• _Action item_:
Using the text below about Suarez's ban from football, answer these questions.
(a) Which Italy player was assaulted?
(b) On which TV show did Diego Maradona call the FIFA sanction shameful?
(c) Which manager told the players that Suarez had finally been let out of Guantanamo?

• _Text_:
══════

His assault on Italy's Giorgio Chiellini was punished by a global ban from football, which even prevented him from being officially presented after he signed.
That also kept him from training with his team-mates for the first few weeks after he joined the Catalan giants.
“The FIFA sanction is shameful. They have no sensitivity towards the fans. They might as well handcuff him and throw him in Guantanamo,” said Diego Maradona on his TV show De Zurda (h/t the Guardian).
Barcelona manager Luis Enrique used the same prison camp analogy when the striker was finally allowed to link up with his team-mates, as he explained in his book. Suarez wrote:
"It wasn't the most orthodox of presentations to the rest of the squad either, the day I was finally allowed to train with the team.
Barcelona's manager Luis Enrique gathered in the players and told them: "Well, they have finally got him out of Guantanamo to be here with us today for training..."

══════

• _Source data_:
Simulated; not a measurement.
{"formula": "K2CaH4", "space_group": "I4/mmm", "property": "relaxed structure and formation energy", "method": {"name": "r²SCAN", "program": "dft", "known_error": "On compounds other than oxides and halides in our tests, it missed measured formation enthalpies by 0.06 eV per atom and volumes by 1.6% on average. Its competing phases and elements may have used any of our builds. Put on one zero, their energies agreed within 0.13 meV per atom in nine of ten, but about one magnetic run in fifty ended in another state."}, "notes": ["A learned potential took the relaxation's first steps, and DFT finished it. No distortion of lower symmetry was looked for, except any that an order of spins or orbitals brings, so the crystal may be unstable against one.", "The hull is built from a list of measured and predicted phases of these elements, in the same method. Most of those were relaxed by a learned potential and then loosely by DFT, which in a few left the potential's cell as it was.", "The formation energy leaves out zero-point energy, which matters with so much hydrogen.", "A label such as H1 counts that element's sites, in the structure's order.", "The formation energy is relative to bcc K, fcc Ca and H₂ molecules.", "Our list of phases has no other structure of this formula, so none was compared.", "The gap in r²SCAN is typically 20 to 30% too narrow, by our tests."], "structure": {"cell": {"a": 4.4, "c": 14.154}, "sites": [["K", "4e", 0, 0, 0.3515], ["Ca", "2a", 0, 0, 0], ["H", "4c", 0, 0.5, 0], ["H", "4e", 0, 0, 0.1616]], "relaxed_in": "r²SCAN", "before_relaxation": {"source": "a calculated one, made by putting other elements into a structure from the Materials Project or the Crystallography Open Database and relaxing it with the learned potential PET-OMat", "space_group": "I4/mmm", "cell": {"a": 4.427, "c": 14.201}, "sites": [["K", "4e", 0, 0, 0.3506], ["Ca", "2a", 0, 0, 0], ["H", "4c", 0, 0.5, 0], ["H", "4e", 0, 0, 0.162]]}}, "values": {"formation_energy_eV_per_atom": -0.427, "energy_above_hull_meV_per_atom": 28, "cohesive_energy_eV_per_atom": 2.3, "band_gap_eV": 3.86, "gap_is_direct": false, "least_direct_gap_eV": 3.93, "density_g_per_cm3": 1.48, "volume_Å3_per_atom": 19.57, "magnetic_order": "none", "dimensions_of_bonding": 3, "is_polar": false, "nearest_neighbours_Å": {"Ca–H": 2.2, "K–H": 2.69}, "neighbours": {"K": "9 H (1 at 2.69, 4 at 3.04 and 4 at 3.12 Å)", "Ca": "6 H (4 at 2.20 and 2 at 2.29 Å) [CaH₆ octahedron]", "H1": "2 Ca at 2.20 Å (180° apart) and 4 K at 3.04 Å", "H2": "1 Ca at 2.29 Å and 5 K (1 at 2.69 and 4 at 3.12 Å)"}, "shortest_distances_of_other_pairs_Å": {"K–Ca": 3.76}, "lowest_mixture_of_other_formulas": [{"formula": "KH", "space_group": "Fm-3m", "share_of_atoms": 0.571, "formation_energy_eV_per_atom": -0.292, "structure_is_from": "the Materials Project"}, {"formula": "CaH2", "space_group": "Pnma", "share_of_atoms": 0.429, "formation_energy_eV_per_atom": -0.673, "structure_is_from": "the Materials Project"}], "energy_above_that_mixture_meV_per_atom": 28}, "notes_on_the_results": {"notes": ["Through its 6 H, Ca shares corners with 4 Ca (Ca–H–Ca 180°). That count leaves out K.", "The relaxed crystal is itself among the listed phases, one built by analogy.", "No moments survive from a start with parallel spins.", "The band gap is indirect, from a point near k = (0.3, 0.3, 0) to the zone-boundary point k = (0.5, 0.5, 0). The least direct gap lies at the zone-boundary point k = (0.5, 0.5, 0). Here k is in the reciprocal axes of the conventional cell."]}, "run_times": {"relaxation_and_ground_state": ["r²SCAN single point, 2 runs (7 atoms): 11 s (75 k-points, spin-polarised) and 13 s (288 k-points) on 4 vCPUs (Intel Xeon).", "r²SCAN relaxation (7 atoms, 75 k-points, 4 steps): 7 s on 4 vCPUs (Intel Xeon).", "r²SCAN single point with band energies, 2 runs (7 atoms, 75 k-points): 10 s (bands at 36 k-points) and 11 s (bands at 55 k-points) on 4 vCPUs (Intel Xeon).", "Together these used 3.5 vCPU-minutes."]}}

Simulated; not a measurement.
{"formula": "Pt8Cu3B2", "space_group": "C2/m", "property": "relaxed structure and formation energy", "method": {"name": "r²SCAN", "program": "our DFT code", "known_error": "On alloys and other crystals with few anions or none in our tests, it missed measured formation enthalpies by 0.05 eV per atom and volumes by 1.5% on average. Its competing phases and elements may have used any of our builds. Put on one zero, their energies agreed within 0.13 meV per atom in nine of ten, but about one magnetic run in fifty ended in another state."}, "notes": ["A learned potential took the relaxation's first steps, and DFT finished it. No distortion of lower symmetry was looked for, except any that an order of spins or orbitals brings, so the crystal may be unstable against one.", "The values with spin–orbit coupling rest on a further run, with no atom moved. All the others leave it out. In our tests on six compounds, our DFT code and VASP differed by 0.01 eV per atom on average in the coupling's effect on the formation energy.", "The hull is built from a list of measured and predicted phases of these elements, in the same method. Most of those were relaxed by a learned potential and then loosely by DFT, which in a few left the potential's cell as it was.", "In our tests the cohesive energies of 22 transition metals missed by 0.4 eV per atom on average, and a compound carries its elements' errors in proportion.", "The states at the Fermi level are averaged over about 0.1 eV.", "A label such as Pt1 counts that element's sites, in the structure's order.", "The formation energy is relative to fcc Pt, fcc Cu and α-rhombohedral B.", "Our list of phases has no other structure of this formula, so none was compared."], "values": {"formation_energy_eV_per_atom": -0.14, "energy_above_hull_meV_per_atom": 85, "cohesive_energy_eV_per_atom": 5.49, "band_gap_eV": 0.0, "states_at_fermi_level_per_eV_per_atom": 0.41, "unenhanced_sommerfeld_coefficient_mJ_per_K2_per_mol_of_atoms": 0.96, "density_g_per_cm3": 16.06, "volume_Å3_per_atom": 14.1, "magnetic_order": "none", "formation_energy_with_spin_orbit_eV_per_atom": -0.114, "band_gap_with_spin_orbit_eV": 0.0, "states_at_fermi_level_with_spin_orbit_per_eV_per_atom": 0.42, "dimensions_of_bonding": 3, "is_polar": false, "nearest_neighbours_Å": {"Pt–B": 2.03, "Pt–Cu": 2.59}, "neighbours": {"Pt1": "1 B at 2.03 Å, 4 Cu (2 at 2.60, 1 at 2.71 and 1 at 2.72 Å) and 5 Pt (4 at 2.77 and 1 at 2.86 Å)", "Pt2": "2 B at 2.07 and 2.16 Å (133° apart), 2 Cu at 2.61 Å and 6 Pt at 2.78 to 2.86 Å", "Pt3": "1 B at 2.07 Å, 3 Cu (1 at 2.59, 1 at 2.61 and 1 at 2.62 Å) and 5 Pt at 2.74 to 2.83 Å", "Cu1": "8 Pt (4 at 2.62, 2 at 2.71 and 2 at 2.72 Å) and 4 Cu at 2.63 Å [cuboctahedron]", "Cu2": "8 Pt (2 at 2.59, 2 at 2.60 and 4 at 2.61 Å) and 2 Cu at 2.63 Å", "B": "5 Pt (1 at 2.03, 3 at 2.07 and 1 at 2.16 Å)"}, "lowest_mixture_of_other_formulas": [{"formula": "Pt2B", "space_group": "Pnnm", "share_of_atoms": 0.462, "formation_energy_eV_per_atom": -0.285, "structure_is_by_analogy": true}, {"formula": "PtCu", "space_group": "R-3m", "share_of_atoms": 0.385, "formation_energy_eV_per_atom": -0.184, "structure_is_from": "the Materials Project"}, {"formula": "Pt3Cu", "space_group": "Cmmm", "share_of_atoms": 0.154, "formation_energy_eV_per_atom": -0.141, "structure_is_from": "Alexandria"}], "energy_above_that_mixture_meV_per_atom": 85}, "structure": {"cell": {"a": 12.104, "b": 7.956, "c": 3.874, "beta": 100.68}, "sites": [["Pt", "4i", 0.1596, 0, 0.5901], ["Pt", "4i", 0.3825, 0, 0.4446], ["Pt", "8j", 0.1447, 0.2484, 0.081], ["Cu", "2a", 0, 0, 0], ["Cu", "4h", 0, 0.2233, 0.5], ["B", "4i", 0.3119, 0, 0.9162]], "relaxed_in": "r²SCAN", "before_relaxation": {"source": "a calculated one from the Alexandria database", "space_group": "C2/m", "cell": {"a": 12.166, "b": 8.035, "c": 3.943, "beta": 101.7}, "sites": [["Pt", "4i", 0.16, 0, 0.5971], ["Pt", "4i", 0.3819, 0, 0.4422], ["Pt", "8j", 0.1464, 0.248, 0.0894], ["Cu", "2a", 0, 0, 0], ["Cu", "4h", 0, 0.2241, 0.5], ["B", "4i", 0.3152, 0, 0.9155]]}}, "notes_on_the_results": {"notes": ["No lower state came from starting with parallel spins."]}, "run_times": {"relaxation_and_ground_state": ["The learned potential PET-MAD, first guess at the structure, which DFT may not use (13 atoms): 18 s on 4 vCPUs (AMD EPYC).", "Our DFT code, r²SCAN single point, 2 runs (13 atoms): 23 s (48 k-points, spin-polarised) and 25 s (189 k-points, light settings) on 4 vCPUs (Intel Xeon).", "Our DFT code, r²SCAN single point, 3 runs (13 atoms): from 14 s (189 k-points, spin-polarised, light settings) to 21 s (528 k-points) on 16 vCPUs (Intel Xeon), summing to 50 s.", "Our DFT code, r²SCAN relaxation (13 atoms, 210 k-points, 6 steps): 19 s on 16 vCPUs (Intel Xeon).", "Our DFT code, r²SCAN single point with band energies (13 atoms, 250 k-points, bands at 380 k-points): 28 s on 16 vCPUs (Intel Xeon).", "Our DFT code, r²SCAN single point with density of states (13 atoms, 96 k-points, 768-point k-mesh for the density of states): 19 s on 16 vCPUs (Intel Xeon).", "Our DFT code, r²SCAN+SOC single point with density of states (13 atoms, 96 k-points, 768-point k-mesh for the density of states): 67 s on 16 vCPUs (Intel Xeon).", "Together these used 53 vCPU-minutes."]}}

══════

• _Response below_:
(a) Giorgio Chiellini
(b) De Zurda
(c) Luis Enrique, Barcelona's manager